The Great Pyramids

(“An orderly flowchart . . . would not conform to reality.”)

This is Karen Rohlf’s training scale. She is a well-known Natural Horsemanship trainer who worked with the Parellis for a long time and before that with Anne Gribbons. I don’t mean to debate the pros and cons of those techniques, but suffice it to say that I am in favor of any approach which helps a horse and rider learn to better understand one another. There is no way to argue we would prefer an unhappy partner in an unharmonious relationship!

As I pointed out, however, in DRESSAGE Unscrambled, whether it be the conventional training pyramid or this one, it is not meant to be interpreted as a linear progression. An orderly flowchart would make things so simple. Unfortunately, it would not conform to  reality.

Let’s look at the pyramid above. “Happy” is good—No doubt about it. But at face value a happy horse can be one that’s happy to walk all over you. Where is “Harmony” on the pyramid? A harmonious relationship makes training easier and more effective. I would place it near the apex of the diagram. For argument’s sake we could even merge it with “Dressage.” Just convoluted semantics perhaps, but while you can have harmony (of a sort) without dressage, almost by definition never the opposite.
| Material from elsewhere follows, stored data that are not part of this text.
Simulation summary

surface-bound SiCl on the (111) facet of molybdenum, 1.2 nm² cell / rev-vdW-DF2 / work function of the adsorbate-covered surface at 7.5 per nm²: 5.43 eV / adsorbate Bader charge, averaged over the adlayer, at 7.5 adsorbates/nm²: -0.38 e / work function of the adsorbate-covered surface at 10.0 per nm²: 5.65 eV / adsorbate Bader charge, averaged over the adlayer, at 10.0 adsorbates/nm²: -0.24 e / work function of the adsorbate-covered surface at 10.8 per nm²: 5.50 eV / adsorbate Bader charge, averaged over the adlayer, at 10.8 adsorbates/nm²: -0.21 e
SiCl(CH3)2* → SiClCH3* + CH3* on Ir(111) / RPBE//rev-vdW-DF2 (remark: not checked against measurements) / ΔE_r (each adsorbed species calculated separately): -0.24 eV
gas-phase ion-pair formation e⁻ + n-C3F7OCF=CF2 → n-C3F7⁺ + CF2CFO⁻ + e⁻, parent molecule: perfluoro(propyl vinyl ether) / PBE0-D3(BJ)//ωB97X-D3(BJ) (remark: not checked against measurements) / reaction threshold energy from thermochemistry at 0 K: 9.18 eV
gaseous chlorosilane (SiH3Cl), Si atom (bonded to 3 H and Cl), isolated molecule / r2SCAN+rVV10 / interatomic distance between bonded Si and H atoms: 1.48 Å / interatomic distance between bonded Si and Cl atoms: 2.05 Å
a free-standing (010) film of 6 cation layers cut from polar orthorhombic (Pca21) ZrO2, polar axis c, with 2 H2O taken up on each face per 27 Å² cell / r2SCAN+rVV10 (remark: not checked against measurements; sensitive to the arrangement of H; the k-mesh can miss a band edge) / VBM depth below the mean vacuum level of the two faces: 7.26 eV / χ (mean of both faces): 2.75 eV / calculated energy band gap (counting any surface states): 4.50 eV
monoclinic (P21/c) Hf0.5Zr0.5O2 with Y on 12.5% of the cation sites and Ta on 12.5% of the cation sites, stress-free, one quasi-random Hf12Zr12Y4Ta4O64 cell / r2SCAN / average low-frequency dielectric constant at constant strain: 19.7 / lowest principal static κ at fixed strain: 16.0 / second-largest principal static permittivity at constant strain: 20.6 / maximum principal static dielectric constant, strain-clamped: 22.6
(0001)-oriented β-Si3N4 with surface concentrations of 6.0 × 10¹⁴ NH2/cm² and 6.0 × 10¹⁴ NH/cm², C atom (in C4H12NSi; bonded to N and 3 C) of the adsorbed product of the step N-H* + SiH2(NHtBu)2 → N-SiH2(NHtBu)* + tBuNH2, coverage 0.67 per nm² / PBEsol ΔSCF on r2SCAN+rVV10 geometries (remark: its lab check passed, but had no case like this; the product may have lower forms) / C 1s core-electron binding energy (CEBE) from the adsorbate-free substrate's vacuum level on a scale anchored to one measured line: 290.59 eV
rearranged form of α-cristobalite SiO2(101) with NH2, recoil ejection of H from the surface, kick along the outward normal to the H atom, which has 1 H-N bond to the surface and is outermost, 1.63 nm² cell at 0 K, one trajectory after a recoil of 5.469 eV / r2SCAN molecular dynamics / local magnetic moment in the atomic spheres of the H at 1.81 fs: 0.00 μB / local magnetic moment in the atomic spheres of the H at 4.56 fs: 0.25 μB / local magnetic moment in the atomic spheres of the H at 10.46 fs: 0.36 μB / local magnetic moment in the atomic spheres of the H at 17.38 fs: 0.38 μB / local magnetic moment in the atomic spheres of the H at 26.19 fs: 0.38 μB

First-principles data

At the DFT-PBEsol level, Ni3CuO [Pm-3m, #221] shows a density of states within about 0.4 eV of the Fermi level of 1.076 states/eV per atom.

We ran r2SCAN+rVV10 with HSE06 band edges on a Pbca ZnSb (100)/I4/mmm Sr$_{3}$Ti$_{2}$O$_{7}$ (001) junction and found that its valence offset (film less substrate) is 2.12 eV.
When a-Ta$_{0.5}$Y$_{0.5}$O$_{1.45}$N$_{0.36}$/4H-SiC is calculated with r2SCAN with hybrid band edges (remark: a learned potential made the glass; this method failed a lab check: barrier for electrons), the electron barrier is 0.014 eV.
When the Fm$\bar{3}$m CaF$_{2}$ (110)/Fm$\bar{3}$m Ir (110) interface is calculated with r2SCAN+rVV10 (remark: this method missed its lab check), the static permittivity of the film along the normal is 6.93.
We ran r2SCAN+rVV10 on Pm-3m ScPd3(110) on P6322 CaTa4O11(11-20) (remark: this method failed a lab check: work of separation) and found that its work of separation is 1.75 J/m².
DFT results

We ran r2SCAN meta-GGA on HfSiO₄ (hafnium(IV) silicate) [Cmmm, orthorhombic] (at a pressure of 3 GPa) and found that its hole mass (harmonic mean over directions) is 1.640 m_e. We ran r2SCAN meta-GGA on Ta₂O₅ (tantalum(V) oxide) [Cmmm, orthorhombic] (-1.5% uniaxial strain parallel to [100]) and found that its hole mass (harmonic mean over directions) is 2.208 m_e. We ran DFT (PBE) on BiSbTe₃ [C2, monoclinic] (remark: doubtful) and found that its hole mass (harmonic mean over directions) is 0.463 m_e. Experimentally, BiSbTe3 (R-3m) has a hole mass of 0.14 m_e (single crystal, cyclotron mass, field normal to sample surface, p-type metallic sample, Shubnikov-de Haas oscillations). When Ga₅Al₃N₈ [Cm, monoclinic] (+2.4% biaxial strain in (001), no Poisson relaxation) is calculated with DFT (PBE), the hole mass (harmonic mean over directions) is 0.488 m_e, the energy relative to the unstrained cell is 17.34 meV/atom and the mean in-plane stress, positive in tension is 9.840 GPa. When rock-salt MgS [Fm-3m] is calculated with r2SCAN meta-GGA, the hole mass (harmonic mean over directions) is 0.526 m_e and the melting point is 2080 K. Measurements on it find a melting point of 2226 °C. When titanium(IV) oxide(B) [C2/m, monoclinic] (+2.4% (001) biaxial strain) is calculated with DFT-LDA (remark: doubtful), the hole mass (harmonic mean over directions) is 4.259 m_e. As measured, unstrained TiO2 (anatase, I41/amd) has a hole mass of 0.8 m_e (298 K). When NaNbO3 [R3m] is calculated with rSCAN (remark: doubtful), the hole mass (harmonic mean over directions) is 1.645 m_e. When cubic caesium tin bromide [Pm3̄m, cubic] (+0.5% (110) biaxial strain) is calculated with DFT-LDA (remark: doubtful: the gap is so narrow that the bands may be inverted), the hole mass (harmonic mean over directions) is 0.029 m_e. When SnSi₂CO₈ [P4̄m2, tetragonal] is calculated with SCAN (remark: doubtful), the hole mass (harmonic mean over directions) is 2.132 m_e. When InGaO₃ [Cm, monoclinic] is calculated with DFT (PBEsol), the hole mass (harmonic mean over directions) is 1.894 m_e. When Zr₃HfO₈ [Pmm2, orthorhombic] is calculated with DFT (PBEsol) (remark: doubtful), the hole mass (harmonic mean over directions) is 1.731 m_e. We ran WC on Ga3Al4PAs6 [Cm] and found that its hole mass (harmonic mean over directions) is 0.167 m_e.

Dressage, of course, is way more than dressing up in your black coat and riding down the centerline. It is a modality of inter-species communication. Think of all the elaborate exercises we use and the complex, building block way in which the horse has come to understand our wishes. All this is inseparable from “Communication” on the chart.

Ultimately it’s all about engagement— in this case not the technical weight bearing, stepping under from behind kind but engaging the horse’s mind so he will trust and focus allowing everything else to happen. The Rohlf/Parelli games are one structure around which to build this relationship. My point is so is the practice of real Dressage.